Spinning to Mars by Meg Pokrass (Blue Light Press, June 2021) is an introspective collection of linked micro-fiction. For those who might be unfamiliar with this form, micro-fiction is an even more abbreviated style of storytelling than flash fiction, though micro still technically falls under flash’s umbrella. Pokrass is an award-winning expert of the genre, and reading this collection highlights the form’s charms, strengths, and possibilities.

The inciting incident of the book as a whole is the loss of the protagonist’s father when she is five years old. The feeling of his absence permeates the sequence. It is as though he is on another planet, unreachable and alien. The fatherless protagonist grows up spinning (sometimes sure of what she wants, other times disoriented and confused). Always, though, she carries with her a profound sense of solitude in spite of the presence of her mother, boyfriends, husbands, lovers, children, and cats.

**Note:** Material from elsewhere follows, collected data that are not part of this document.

Computed values

compound  space group  system  method  remark  result  expt.
wurtzite GaP  P63mc  +1.5% uniaxial strain along [1-100]  GFN1-xTB (tight binding)  -  volume per atom 22.7 Å³ per atom  unstrained GaP (F-43m): volume = 20.24 Å³/atom (diffraction)
hexagonal diamond Si  P63/mmc  +1% biaxial strain in the (10-10) plane, other dimensions held  GGA-PBEsol  -  lowest optical-branch frequency at the BZ center (negative for an imaginary mode) 99.15 cm-1  -
Na2CO3  C2/m  +1.2% biaxial strain in the (001) plane  GGA-PBE  -  strain-induced change in total energy 0.957 meV atom⁻¹; average of the two in-plane principal stresses (tension taken as positive) 1.268 GPa  -
NbVCN  No. 123  ε<sub>biax</sub> = -1.2% in the (001) plane  GGA-PBEsol  -  lattice strain perpendicular to the (001) planes 0.486 %  -
ordered In<sub>0.5</sub>Ga<sub>0.5</sub>Sb<sub>0.5</sub>As<sub>0.5</sub>  No. 160  -  r²SCAN  -  volume per atom 29.0 Å³ per atom  -
ordered Mg<sub>0.5</sub>Zn<sub>0.5</sub>O  No. 65  ε<sub>biax</sub> = -1.6% in the (001) plane  r²SCAN  -  lowest optical-branch frequency at the BZ center (negative for an imaginary mode) 62.60 cm-1  -
Hf<sub>2</sub>ScNaO<sub>6</sub>  No. 25  at 1.5 GPa  GGA-PBEsol  doubtful  reciprocal of the direction-averaged inverse hole effective mass 1.797 m0  -
In<sub>3</sub>P<sub>2</sub>Sb  No. 119  -  SevenNet-l3i5 (machine-learned potential)  -  ΔH<sub>f</sub> -0.17 eV per atom  -
rutile GeO<sub>2</sub>  No. 136  at 4 GPa  GLLB-SC  -  calculated band gap 4.05 eV  GeO2 (rutile, P42/mnm) at ambient pressure: band gap = 4.6 eV
Hg<sub>2</sub>MgSTe<sub>2</sub>  No. 156  -  GGA-PBEsol  -  modulus of rigidity (Hill average) 12.98 GPa; Young's modulus (Voigt–Reuss–Hill average) 35.41 GPa; single-crystal elastic constant C11 64.52 GPa; single-crystal elastic constant C12 34.70 GPa; single-crystal elastic constant C13 30.49 GPa; single-crystal elastic constant C33 70.01 GPa  -
ordered In<sub>0.5</sub>Al<sub>0.5</sub>Sb  No. 156  +2% [11-20] uniaxial strain, lateral dimensions fixed  r²SCAN  -  lowest optical-branch frequency at the BZ center (negative for an imaginary mode) 40.44 cm-1  -
ordered Ge<sub>0.25</sub>Si<sub>0.75</sub>  No. 115  -  GGA-PBEsol  -  a 3.880 Å; c 5.485 Å; D<sub>calc</sub> 3.155 g/cm3; mean distance to the closest neighbouring atom 2.368 Å  -
Ni<sub>4</sub>PdCo<sub>2</sub>  No. 166  -  PET-OMat-S (machine-learned potential)  -  lowest optical-branch frequency at the BZ center (negative for an imaginary mode) 60.98 cm-1  -
Mo<sub>5</sub>W<sub>2</sub>  No. 12  at 5 GPa  r²SCAN  -  a 9.443 Å; cell length b 4.437 Å; c 5.209 Å; D<sub>calc</sub> 12.96 g/cm3; mean distance to the closest neighbouring atom 2.717 Å; d<sub>min</sub>(W–first shell) 2.717 Å  -
AsAlNP  No. 160  -  GGA-PBEsol  doubtful: the gap is so narrow that the bands may be crossed or inverted  calculated direct band gap 0.863 eV  -
ordered Cd<sub>0.5</sub>Hg<sub>0.5</sub>Te  No. 156  ε<sub>biax</sub> = -2% in the (0001) plane  Stillinger-Weber (force field)  -  lowest optical-branch frequency at the BZ center (negative for an imaginary mode) 45.32 cm-1  -
LaY3N4  Cmmm  -  GGA-PBEsol  -  volume per atom 15.3 Å³ per atom  -
fcc Ca  -  -  GGA-PBE  -  DOS within ~0.2 eV of E<sub>F</sub> 1.252 states/eV per atom; Drude plasma energy ħω_p averaged over directions 4.265 eV; direction-averaged resistivity scaling figure of merit (ρ<sub>0λ</sub>) 11.98 10⁻¹⁶ Ω m²  -
Nb<sub>2</sub>YLaO<sub>8</sub>  No. 82  -  RPBE  doubtful: it includes the strain energy of another functional's geometry  ΔH<sub>f</sub> -3.02 eV per atom  -
MnCuSb  No. 119  -  DFT-LDA  -  ΔH<sub>f</sub> 0.27 eV per atom  -
NiPdGe<sub>2</sub>  No. 11  -  PET-OMAD-S (machine-learned potential)  -  volume per atom 14.5 Å³ per atom  -
Zr<sub>3</sub>Hf<sub>3</sub>CN<sub>5</sub>  No. 10  -  r²SCAN+rVV10  -  DOS within ~0.4 eV of E<sub>F</sub> 0.284 states/eV per atom  -
monoclinic WMoP3N  Cm, #8  -  BLYP  -  DOS within ~0.2 eV of E<sub>F</sub> 0.194 states/eV per atom  -
ordered GaAs<sub>0.5</sub>Sb<sub>0.5</sub>  No. 25  (001) in-plane biaxial strain of +2%, no out-of-plane cell relaxation  GGA-PBE  -  mean distance to the closest neighbouring atom 2.587 Å; d<sub>min</sub>(Sb–first shell) 2.674 Å; longest Sb–neighbour distance in the first coordination sphere 2.734 Å  -
ordered AlAs<sub>0.5</sub>Sb<sub>0.5</sub>  No. 160  ε<sub>biax</sub> = +1.6% in the (0001) plane  GGA-PBE  -  volume per atom 27.5 Å³ per atom  -
Al<sub>2</sub>GaBAs<sub>4</sub>  No. 8  +2.4% [100] uniaxial strain, lateral dimensions fixed  r²SCAN  -  reciprocal of the direction-averaged inverse hole effective mass 0.212 m0; strain-induced change in total energy 5.890 meV atom⁻¹; uniaxial normal stress (compression negative) 3.761 GPa  -
AuMg  P63/mmc  -  DFT-LDA  -  DOS within ~0.2 eV of E<sub>F</sub> 0.285 states/eV per atom; average electron speed at the Fermi level 10.24 10⁵ m/s  -
LaLi<sub>3</sub>  No. 123  -  GGA-PBEsol  without LO-TO splitting  highest Γ-point phonon frequency 309 cm-1  -
Ru<sub>2</sub>LaNaO<sub>6</sub>  No. 123  -  optB88-vdW  -  DOS within ~0.2 eV of E<sub>F</sub> 0.731 states/eV per atom; near-E<sub>F</sub> spin polarization 9.68 %; max. atomic spin moment m<sub>s</sub> 0.281 μB  -
Al<sub>2</sub>GaY<sub>3</sub>N<sub>6</sub>  No. 156  -  PET-OMat-S (machine-learned potential)  without LO-TO splitting  highest Γ-point phonon frequency 763 cm-1  -
ordered MoS<sub>1.5</sub>Se<sub>0.5</sub>  No. 164  ε<sub>biax</sub> = +3% in the (0001) plane  DFT-LDA  doubtful: the gap is so narrow that the bands may be inverted  electron effective mass 0.56 m0  -
Zr<sub>2</sub>LaNaO<sub>6</sub>  No. 121  -  r²SCAN  doubtful  electron effective mass 1.31 m0  -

Most of the individually titled micros in Spinning to Mars are less than half a page long. The reader may feel an impulse to rush through them, but I’d encourage against it. These micros are like the narrative cousin of haiku: they are most impactful when, rather than reading ten in a row, the reader slows down and contemplates the effect of one sentence, one word, exactly where it is in relation to the rest of the words on the page. Each is equally important, carefully chosen, and placed with intention. Each holds the weight of a pebble dropped into a still lake.

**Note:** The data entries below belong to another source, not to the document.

crystal; symmetry; case; functional; remark; result; measured
Pb2STe; R-3m; 38% unlike-species pairs, R-3m ordering; HSE06 hybrid DFT; -; heat of formation -0.49 eV per atom; -
TaPt2Al2Ge; I4/mmm; -; MS0; doubtful: it includes the strain energy of another functional's geometry; heat of formation -0.60 eV per atom; -
CsCl-type indium monotelluride; -; 3 GPa; HSE06 hybrid DFT; -; "D(E) averaged from about 0.2 eV below to about 0.2 eV above EF 0.416 states/eV per atom; Fermi-surface average of vF 9.927 10⁵ m/s"; -
Sr2Y2O2S3; C2/m; on the lattice of Sr2Bi2O2S3; HSE06 hybrid DFT; -; calculated band-gap energy 3.29 eV; -
Pb5Zn2Se2Te5; R3m; -; r2SCAN meta-GGA; -; hole conductivity effective mass (directional harmonic mean) 1.070 m0; -
LaAg5Se4; C2/m; -0.8% isotropic strain within the (100) plane; MACE-MPA-0 (machine-learned potential); -; "strain energy 0.529 meV/atom; mean in-plane normal stress in the tension-positive convention -0.420 GPa"; -
Nb8Fe; Fmmm; -; HSE06 hybrid DFT; -; heat of formation 0.15 eV per atom; -
Be2HgZn2Te5; I-4m2; -; evGW0@r2SCAN; -; calculated smallest direct gap 2.239 eV; -
Y2Mo2O7; Fd-3m; +1.6% uniaxial strain parallel to [001]; r2SCAN meta-GGA; -; "D(E) averaged from about 0.4 eV below to about 0.4 eV above EF 0.222 states/eV per atom; spin polarization near EF 99.97 %; largest local magnetic moment (spin contribution) 1.765 Bohr magnetons; strain energy 2.338 meV/atom; axial stress under uniaxial loading (tensile positive) 4.019 GPa"; -
Pb2SnO4 (lead-tin yellow type I); I4/mmm; -; GLLB-SC; -; calculated smallest direct gap 4.043 eV; -
Mo3Se4Te2; P3m1; -; TM; doubtful: it includes the strain energy of another functional's geometry; heat of formation -0.58 eV per atom; -
Nb2Si3C5; I-4m2; -3.6% isotropic strain within the (001) plane; PBEsol+DMFT; -; "largest lasting magnetic moment of any d shell in the paramagnetic regime 0.107 Bohr magnetons; highest instantaneous on-site magnetic moment of the d electrons 1.625 Bohr magnetons; QP mass enhancement 1.063"; -
CrFe3; Pmmn; -; DFT (PBEsol); -; B0 311 GPa; -
K3Ca2F7; I4/mmm; -; GW (G0W0 from HSE06); -; "calculated smallest direct gap 10.39 eV; 50th-percentile optical transition energy 21.21 eV"; -
HgAlGaSe2Te2; C2; -; DFT (PBEsol); -; mean atomic volume 28.6 Å³ per atom; -
TiPd2; I4/mmm; +1.5% uniaxial strain parallel to [100]; MACE-MPA-0 (machine-learned potential); -; "strain energy -0.097 meV/atom; axial stress under uniaxial loading (tensile positive) -0.130 GPa"; -
PbC2O4 (lead oxalate); C2/c; +1.6% isotropic strain within the (010) plane; rev-vdW-DF2; -; mean atomic volume 13.5 Å³ per atom; -
Ga7AlAs2Sb6; Pm; +1.6% biaxial strain in the (001) plane; r2SCAN meta-GGA; -; "cell parameter a 8.672 Å; unit cell dimension b 4.336 Å; c lattice constant 11.84 Å; calculated density 5.205 g/cm^3; ⟨dNN⟩ 2.581 Å; minimum first-shell distance around Sb 2.624 Å"; -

I might also compare this collection to a mosaic since its many fragments, each beautiful on its own, construct something larger than the sum of its parts. One of the most striking images in the collection is that of an insect preserved in amber; I borrow this as a metaphor for the book. Pokrass has assembled many moments and feelings, and they are here, preserved, each on their own page. It is up to the reader to put them in a line mentally and order them (or maybe, instead, to simply sit back and feel their cumulative effect).

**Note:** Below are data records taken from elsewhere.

crystal, space group, measured, theory, remark, result
MnRhZrO5, P21/c, -, r2SCAN+U, the magnetic order is undecided, "maximum local magnetic moment 3.52 μ_B; μ0M 0.53 T; lowest energy among non-FM spin configurations, referenced to FM 0.0 meV per magnetic atom"
CoSi, Pnma, -, r2SCAN, -, "maximum local magnetic moment 0.71 μ_B; μ0M 0.00 T; lowest energy among non-FM spin configurations, referenced to FM -31 meV per magnetic atom"
CoSbF6, P-1, -, r2SCAN+U+rVV10, -, "maximum local magnetic moment 2.65 μ_B; μ0M 0.00 T; lowest energy among non-FM spin configurations, referenced to FM -17 meV per magnetic atom"
MnCoGe4, I4/m, -, r2SCAN, -, "maximum local magnetic moment 3.58 μ_B; μ0M 0.12 T; absolute value of the spin polarization at EF 34 %; lowest energy among non-FM spin configurations, referenced to FM -67 meV per magnetic atom"
AgScIr2O6, Pnma, -, r2SCAN, -, "maximum local magnetic moment 0.29 μ_B; μ0M 0.00 T; lowest energy among non-FM spin configurations, referenced to FM -4 meV per magnetic atom"
NaIn4Ru3O14, C2, -, r2SCAN, -, "maximum local magnetic moment 1.26 μ_B; μ0M 0.00 T; lowest energy among non-FM spin configurations, referenced to FM -194 meV per magnetic atom"
NbFe2Rh3, P4/nmm, -, r2SCAN, -, "maximum local magnetic moment 3.37 μ_B; μ0M 0.00 T; absolute value of the spin polarization at EF 0.00 %; lowest energy among non-FM spin configurations, referenced to FM -15 meV per magnetic atom"
Sr3Ca5Mn8O24, Pmc21, -, r2SCAN, -, "maximum local magnetic moment 2.41 μ_B; μ0M 0.00 T; lowest energy among non-FM spin configurations, referenced to FM -60 meV per magnetic atom"
CaFeGe, P4/nmm, -, r2SCAN, -, "maximum local magnetic moment 2.87 μ_B; μ0M 0.00 T; absolute value of the spin polarization at EF 0.00 %; lowest energy among non-FM spin configurations, referenced to FM -172 meV per magnetic atom"
SrCu2RhN3, Pmm2, -, r2SCAN, -, maximum local magnetic moment 0.06 μ_B; μ0M 0.01 T; absolute value of the spin polarization at EF 5 %
(H3O)Fe2O(AsF6)4F, Pmn21, -, r2SCAN+U+rVV10, -, "maximum local magnetic moment 3.77 μ_B; μ0M 0.00 T; lowest energy among non-FM spin configurations, referenced to FM -173 meV per magnetic atom"
MnF2, P63mc, "MnF2 (P42/mnm): ordered moment 5.04 μB (for Mn, the spin part alone, by magnetic x-ray diffraction)", r2SCAN+U, -, "maximum local magnetic moment 4.29 μ_B; μ0M 0.00 T; lowest energy among non-FM spin configurations, referenced to FM -0.5 meV per magnetic atom"
CaCu2ZnO4, P42/mmc, -, r2SCAN, -, "maximum local magnetic moment 0.54 μ_B; μ0M 0.00 T; lowest energy among non-FM spin configurations, referenced to FM -71 meV per magnetic atom"
RbNaCrSe2, P21/m, -, r2SCAN+rVV10, -, "maximum local magnetic moment 3.50 μ_B; μ0M 0.00 T; lowest energy among non-FM spin configurations, referenced to FM -10 meV per magnetic atom"
LiMnP, P-62m, -, r2SCAN, -, "maximum local magnetic moment 4.07 μ_B; μ0M 0.00 T; lowest energy among non-FM spin configurations, referenced to FM -260 meV per magnetic atom"
Cu3WO5, Pma2, -, r2SCAN+U, -, "maximum local magnetic moment 0.60 μ_B; μ0M 0.00 T; absolute value of the spin polarization at EF 1 %; lowest energy among non-FM spin configurations, referenced to FM -6 meV per magnetic atom"
double perovskite Nd2MgIrO6, -, -, r2SCAN, 4f moments left out; the magnetic order is undecided, "maximum local magnetic moment 0.45 μ_B; μ0M 0.00 T; lowest energy among non-FM spin configurations, referenced to FM 0.0 meV per magnetic atom"
Y2Ni2O5, Pmc21, -, r2SCAN+U, -, "maximum local magnetic moment 1.67 μ_B; μ0M 0.00 T; lowest energy among non-FM spin configurations, referenced to FM -78 meV per magnetic atom"
K2NbSe3, C2/m, -, r2SCAN+rVV10, the magnetic order is undecided, "maximum local magnetic moment 0.81 μ_B; μ0M 0.07 T; absolute value of the spin polarization at EF 100 %; lowest energy among non-FM spin configurations, referenced to FM 3 meV per magnetic atom"
VNiSb, Pnma, -, r2SCAN, -, "maximum local magnetic moment 2.29 μ_B; μ0M 0.00 T; absolute value of the spin polarization at EF 0.00 %; lowest energy among non-FM spin configurations, referenced to FM -105 meV per magnetic atom"
La6VN, P-1, -, r2SCAN, the magnetic order is undecided, "maximum local magnetic moment 1.65 μ_B; μ0M 0.09 T; absolute value of the spin polarization at EF 4 %; lowest energy among non-FM spin configurations, referenced to FM 0.0 meV per magnetic atom"
AlTiS3, R32, -, r2SCAN+rVV10, -, "maximum local magnetic moment 0.74 μ_B; μ0M 0.13 T; absolute value of the spin polarization at EF 98 %; lowest energy among non-FM spin configurations, referenced to FM 5 meV per magnetic atom"
V2MoO5, C2/m, -, r2SCAN+U, the magnetic order is undecided, "maximum local magnetic moment 1.51 μ_B; μ0M 0.00 T; absolute value of the spin polarization at EF 0.00 %; lowest energy among non-FM spin configurations, referenced to FM -5 meV per magnetic atom"
Bi2FeO5, P1, -, r2SCAN, -, "maximum local magnetic moment 3.56 μ_B; μ0M 0.00 T; lowest energy among non-FM spin configurations, referenced to FM -221 meV per magnetic atom"
NiHfSe4, P2, -, r2SCAN+rVV10, -, maximum local magnetic moment 1.27 μ_B; μ0M 0.00 T
Zr8CrCo15, R-3m, -, r2SCAN, -, "maximum local magnetic moment 2.06 μ_B; μ0M 0.59 T; absolute value of the spin polarization at EF 14 %; lowest energy among non-FM spin configurations, referenced to FM 18 meV per magnetic atom"
La2ZnNiS5, P21, -, r2SCAN+rVV10, -, "maximum local magnetic moment 1.30 μ_B; μ0M 0.00 T; lowest energy among non-FM spin configurations, referenced to FM -57 meV per magnetic atom"
Co3MnF12, C2/c, -, HSE06, -, "maximum local magnetic moment 3.14 μ_B; μ0M 0.00 T; lowest energy among non-FM spin configurations, referenced to FM -51 meV per magnetic atom"
TiTl2, C2/m, -, optB86b-vdW, -, "maximum local magnetic moment 0.98 μ_B; μ0M 0.00 T; absolute value of the spin polarization at EF 0.00 %; lowest energy among non-FM spin configurations, referenced to FM -39 meV per magnetic atom"
NdFeO3, R-3c, "NdFeO3 (Pnma): ordered moment 4.57 μB (for Fe, 43 K), saturation magnetisation 0.006195 T (weak ferromagnetism of canted antiferromagnet)", r2SCAN+U, 4f moments left out, "maximum local magnetic moment 3.92 μ_B; μ0M 0.00 T; lowest energy among non-FM spin configurations, referenced to FM -252 meV per magnetic atom"
Mg2MnSnO6, R-3, -, r2SCAN+U+rVV10, -, "maximum local magnetic moment 2.64 μ_B; μ0M 0.00 T; lowest energy among non-FM spin configurations, referenced to FM -1 meV per magnetic atom"
SrMnO(BO3), Pnma, -, r2SCAN+U, the magnetic order is undecided, "maximum local magnetic moment 3.29 μ_B; μ0M 0.56 T; lowest energy among non-FM spin configurations, referenced to FM 1 meV per magnetic atom"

The micros switch between third and second-person points of view, and they skip around in time. The fears of youth—“you were never afraid of hell. Only of being a girl in a house full of so many turned-off lights”—mingle with the regrets of adulthood. At the heart of the collection is “Weather,” a micro in first person that’s ostensibly written to be a one-sided conversation (like we are listening to someone talk on the phone). Here, the speaker is presumably talking about “bad weather,” but the subject deepens, and they say, “We do get used to our lives, whatever they are. Well, not really, I mean it is impossible not to wish for something better.” The piece “Movies” sharpens this insight, as the protagonist cries while watching films, and Pokrass reflects: “To cry at all, in a movie, is scrunching up in the corner of your life and seeing what is sad, or good, but wrong, or what could have been.”

Spinning to Mars captures the struggle to navigate the complexities of human relationships and find fulfillment in life. Bittersweet longing gives way to humor, to horror, to beauty, to awkwardness, and to loss. Reading these micros feels like the act of remembering. They relate and interlock, but are scattered: out of chronological sequence, in different points of view. They influence each other and me, the reader/rememberer, but in a layered, complex way that I am not fully aware of until I stop and reflect.

So, too, do the experiences we gather by living accumulate in fragments, memories—insects in amber—frozen outside of time in our minds. It is up to each of us what we do with these memories and what meaning we may find in them, but we first have to remember.